Bank of Baroda's core operating performance during Q4FY13 was impacted considerably by the high provisions (NPL related as well as investment depreciation), while the tax write-back of Rs. 4.8bn aided the bank achieve Rs. 10.5bn net profit.
Asset quality showed some signs of stabilizing with fresh NPL formations of Rs. 21bn, almost flat QoQ. While NPL recoveries and upgrades did not show any meaningful improvement, the bank made significant NPL write-off of Rs. 12.2bn. Domestic slippages at Rs. 17.2bn were marginally lower on QoQ basis while in the international book, slippages increased significantly to Rs. 8.8bn.
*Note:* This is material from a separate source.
{"compound": "wurtzite H4NF", "system": "at 12 GPa", "method": "PET-OMat-S+D3(BJ) (machine-learned potential)", "atomic volume [Å³/atom]": 7.2, "measured": "H4NF (P63mc) at ambient pressure: volume = 10.17 Å³/atom (diffraction)"}
{"compound": "Ge2Si", "space_group": "P-62m", "method": "DFT (PBEsol)", "density of states within about 0.2 eV of the Fermi energy [states/eV per atom]": 0.462}
{"compound": "Co2ZrGe2", "space_group": "I4/mmm, #139", "method": "HSE03", "calculated Eg [eV]": 0.00}
{"compound": "NaAsSe2", "space_group": "R-3m, #166", "method": "WC", "conduction-band effective mass [mₑ]": 0.14}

The management while maintaining their cautious stance on asset quality has guided for current levels of slippages in the domestic loan book for the next two quarters and lower slippages in the international loan book.
The bank restructured loans of Rs. 26bn while benefiting from a reduction of Rs. 30.5bn in the restructured loan portfolio (as per RBI guidelines). Total restructured loans stood at Rs. 226bn (domestic Rs. 186bn and international Rs. 40bn) forming 6.9% of total loan book.
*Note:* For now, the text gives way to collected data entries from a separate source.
DFT results

Q: What does MACE-MPA-0 (machine-learned potential) give for TiAlN$_2$ (P4/nmm, tetragonal)?
A: The cell volume per atom is 9.1 Å^3/atom.

Task: estimate the PBEsol result for TiSiC$_2$ (R3m, rhombohedral).
Answer: cell volume per atom 11.6 Å^3/atom

Q: What does LDA give for NaNCO (R3m) (at 2.5 GPa)?
A: The cell volume per atom is 12.1 Å^3/atom.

- NIM at 2.51% declined 14bps QoQ largely as loan yields reduced and the cost of deposits in the domestic business increased QoQ.
- Going forward, the bank intends to grow at around 2% above industry average rates, both on loans and deposits and maintain its asset quality. The bank's asset quality has remained better than most of its PSB peers and we believe that despite the headwinds that the bank is likely to face over the next couple of quarters, BOB's delinquency ratio should remain lower than most of its peers. Maintain our Accumulate rating with target price of Rs. 780, based on PBR of 0.9x on FY14 BVPS forecasts.